Taking the entries below from the top, restate each line exactly and end with the line containing "component of the".

[Items listed in a dataset]
○ ○ ○ ○ ○
{"compound": "Al2BiSbO8", "space_group": "No. 71", "method": "DFT-PBEsol", "directionally averaged hole effective mass (harmonic mean) [m_e]": 1.281, "Hill shear modulus [GPa]": 105.3, "aggregate Young's modulus Y (VRH) [GPa]": 268.1, "frequency of the highest optical mode at Γ in the computed cell [cm-1]": 740.9, "excess enthalpy over a mechanical mixture of Cmmm AlBiO4 and Cmmm AlSbO4 [meV per atom]": 6.103, "νH": 0.273}
{"compound": "In5AlSb6", "space_group": "No. 115", "method": "DFT-PBEsol", "remark": "doubtful", "c-axis component of the lattice thermal conductivity tensor at 300 K [W m⁻¹ K⁻¹]": 6.984}
{"compound": "Ba3SrZn4O8", "space_group": "No. 6", "method": "DFT-HSE06", "remark": "doubtful: it includes the strain energy of another functional's geometry", "excess enthalpy over a mechanical mixture of Pnma SrZnO2 and Pnma BaZnO2 [meV per atom]": 8.462}
{"compound": "ScCu2AlO4", "space_group": "P-3m1", "method": "DFT-PBEsol", "elastic constant C33 [GPa]": 477.0, "elastic constant C44 [GPa]": 27.11, "νH": 0.340, "longitudinal wave speed cL in a polycrystal [km s⁻¹]": 6.979, "polycrystalline transverse sound velocity [km s⁻¹]": 3.438, "Debye characteristic temperature from elastic data [K]": 513.2}
{"compound": "In2GaAs3", "space_group": "No. 156", "method": "DFT-r2SCAN", "remark": "without LO-TO splitting", "highest optical phonon frequency at Γ [cm-1]": 258}
{"compound": "In2B3P5", "space_group": "No. 44", "method": "DFT-PBEsol", "B0 [GPa]": 96}
{"compound": "InSb", "space_group": "P21/m", "method": "DFT-PBEsol", "remark": "doubtful", "mean density of states in a window of roughly ±0.2 eV centred on EF [states/eV per atom]": 0.420}
{"compound": "TaVGa", "space_group": "Imma", "system": "-0.5% biaxial strain in the (100) plane", "method": "DFT-HSE06", "cell volume per atom [A^3/atom]": 15.0}
{"compound": "TiCuAg", "space_group": "P63/mmc", "method": "DFT-r2SCAN", "crystal density [g/cm3]": 8.152, "nearest-neighbor distance averaged over all atoms [angstrom]": 2.581, "unit-cell parameter a [angstrom]": 4.447, "lattice parameter c [angstrom]": 5.217, "average distance d_avg from Cu to the 11 nearest atoms [angstrom]": 2.745, "average distance d_avg from Ag to the 11 nearest atoms [angstrom]": 2.745}
{"compound": "Ga3AlP2As2", "space_group": "No. 42", "system": "shear strain of +3.6% between the [010] and [001] directions", "method": "DFT-PBEsol", "lowest optical phonon frequency at Γ (imaginary shown as negative) [cm-1]": 88.35}
{"compound": "CaCu4Cd", "space_group": "F-43m", "system": "on the lattice of CaCu4In", "method": "rSCAN", "mean density of states in a window of roughly ±0.2 eV centred on EF [states/eV per atom]": 0.545}
{"compound": "MoP", "space_group": "No. 187", "method": "DFT-PBEsol", "ρλ figure of merit for basal-plane transport [10⁻¹⁶ Ω m²]": 12.53, "ρ0 × λ (∥ c) [10⁻¹⁶ Ω m²]": 8.947}
{"compound": "HInO2", "space_group": "R3m", "method": "vdW-DF-C09", "computed lowest direct bandgap [eV]": 2.241, "lab value": "HInO2 (Pmn21): optical gap = 3.7 eV (at an unstated temperature, by diffuse reflectance, on a powder)"}
{"compound": "Cd3Zn4Se7", "space_group": "No. 146", "method": "DFT-HSE06", "E_form [eV per atom]": -0.82}
{"compound": "half-Heusler TiPtGe", "method": "PBEsol on HSE06 bands + SOC", "300 K hole mobility μp, avg. over crystal directions [cm2/V·s]": 85.59, "hole mobility at 300 K averaged over directions in the strained plane [cm2/V·s]": 85.59, "μh (300 K, perpendicular to the strained plane) [cm2/V·s]": 85.59}
{"compound": "ScAgSe2", "space_group": "R3m", "system": "+3% uniaxial strain along [0001]", "method": "DFT-PBEsol", "remark": "doubtful", "relative permittivity εr (electronic contribution, averaged over directions)": 10.64, "directionally averaged long-wavelength refractive index": 3.262}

## SrCa2O3 in #164
r2SCAN meta-GGA results
rms displacement along one axis at 0 K (Sr): 0.037 Å
rms displacement along one axis at 0 K (Ca): 0.045 Å
rms displacement along one axis at 0 K (O): 0.059 Å

## Rb2PtTe2 in #71
r2SCAN+SOC results
remark: The undoped crystal's own electrons and holes change the coefficient by 10 μV/K or more up to 10¹⁹ per cm³ at 900 K, and the second set's often at heavier doping and lower temperature too. Those values hang on the gap, and on giving electrons and holes the same relaxation time. r2SCAN usually makes a gap too narrow. HSE06 gives these bands a gap of 1.57 eV
undoped conductivity over relaxation time (600 K): 0.00053 ×10¹⁸ per Ω m s
undoped conductivity over relaxation time (900 K): 0.033 ×10¹⁸ per Ω m s

## Hg2CdS3 in Cmc21, at 300 K
r2SCAN+rVV10 results
lattice thermal conductivity (a): 0.51 W/(m K)
lattice thermal conductivity (b): 0.50 W/(m K)
lattice thermal conductivity (c): 0.67 W/(m K)

## BaNiF4 in #36, at 300 K
r2SCAN+U results
lattice thermal conductivity: 1.5 W/(m K)
isotopically pure lattice thermal conductivity: 1.5 W/(m K)
lattice thermal conductivity in 100 nm grains: 1.2 W/(m K)
lattice thermal diffusivity: 0.61 mm²/s
isochoric heat capacity: 2.51 MJ/(m³ K)
heat capacity weighted anharmonic linewidth percent of frequency: 6.8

Computed values

compound; case; functional; remark; result
amorphous SiO2 with 4.1×10¹⁴ OH/cm²; "reaction [C5H13O2Si]* + Ru(tmm)(CO)3 → [C5H13O2Si]Ru(tmm)(CO)2* + CO (Ru(tmm)(CO)3 = tricarbonyl(trimethylenemethane)ruthenium) at a full inhibitor layer of trimethoxy(propyl)silane (bound by Si(nPr)(OMe)3 + H* → SiC5H13O2* + CH4O; 2.8 per nm²), 1.45 nm² supercell, gas pressure 10 Pa"; transition-state theory on r2SCAN+rVV10; "not checked against measurements; one patch of a glass that a learned potential made; the separated products may be too high; the slab has a lower form; with estimated vibrations"; "E_a for desorption of the gaseous product (Arrhenius, 250 °C) 0.22 eV; log10 of the prefactor of desorption of the gaseous product in s⁻¹ at 250 °C 13.4; log10 of the first-order rate constant for desorption of the gaseous product in s⁻¹ at 250 °C 11.3"
amorphous HfO2 with 6.7×10¹⁴ OH/cm²; reaction O-H* + GeH4 → O-GeH3* + H2, 1.19 nm² supercell, gas pressure 10 Pa; transition-state theory on ωB97M-V//r2SCAN+rVV10; "not checked against measurements; one patch of a glass that a learned potential made"; "E_a for desorption of the gaseous product (Arrhenius, 250 °C) 0.02 eV; log10 of the first-order rate constant for desorption of the gaseous product in s⁻¹ at 250 °C 12.6"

Simulation summary

DFT-HSE06 run on monoclinic HfO2, S substituting for O, on the O site with 3 Hf neighbours at a mean 2.08 Å, net spin 0 μB at charge +6 and 1 μB at charge +5, in a metastable form at charge +5 (remark: it has rearranged away from the named sites; the same atoms are lower as another defect; one charge is never the lowest (negative U); an unsure charge correction; the carrier changes its orbital on the way; the host also self-traps holes; such barriers missed their lab check, and real ones can be far lower) finished: classical capture barrier from the configuration-coordinate curves (hole capture at charge +5) = 0.00 eV, Marcus capture barrier (hole capture at charge +5) = 0.06 eV
DFT-HSE06 run on beta-Si3N4 in P63/m, Ge on N's site, on the N site with 3 Si neighbours at a mean 1.74 Å, net spin 0 μB at charge +3 and 1 μB at charge +2, in a metastable form at charge +2 (remark: it has rearranged away from the named sites; one charge is never the lowest (negative U); such barriers missed their lab check, and real ones can be far lower) finished: classical capture barrier from the configuration-coordinate curves (hole capture at charge +2) = 0.00 eV, Marcus capture barrier (hole capture at charge +2) = 0.00 eV
HISS run on diamond cubic Si in #227, As–vacancy pair, net spin 1 μB at charge 0 and 0 μB at charge -1 (remark: the spin is unsure; such barriers missed their lab check, and real ones can be far lower) finished: classical capture barrier from the configuration-coordinate curves (electron capture at charge 0) = 0.00 eV, Marcus capture barrier (electron capture at charge 0) = 0.00 eV
DFT-HSE06 run on alpha-quartz SiO2 in #154, interstitial Na, net spin 1 μB at charge 0 and 0 μB at charge -1, in a metastable form at charge 0 (remark: one charge is never the lowest (negative U); such barriers missed their lab check, and real ones can be far lower) finished: classical capture barrier from the configuration-coordinate curves (electron capture at charge 0) = 0.00 eV, Marcus capture barrier (electron capture at charge 0) = 0.00 eV, Marcus capture barrier (hole capture at charge -1) = 0.78 eV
○ ○ ○ ○ ○
• _The completed task_
{"compound": "Al2BiSbO8", "space_group": "No. 71", "method": "DFT-PBEsol", "directionally averaged hole effective mass (harmonic mean) [m_e]": 1.281, "Hill shear modulus [GPa]": 105.3, "aggregate Young's modulus Y (VRH) [GPa]": 268.1, "frequency of the highest optical mode at Γ in the computed cell [cm-1]": 740.9, "excess enthalpy over a mechanical mixture of Cmmm AlBiO4 and Cmmm AlSbO4 [meV per atom]": 6.103, "νH": 0.273}
{"compound": "In5AlSb6", "space_group": "No. 115", "method": "DFT-PBEsol", "remark": "doubtful", "c-axis component of the lattice thermal conductivity tensor at 300 K [W m⁻¹ K⁻¹]": 6.984}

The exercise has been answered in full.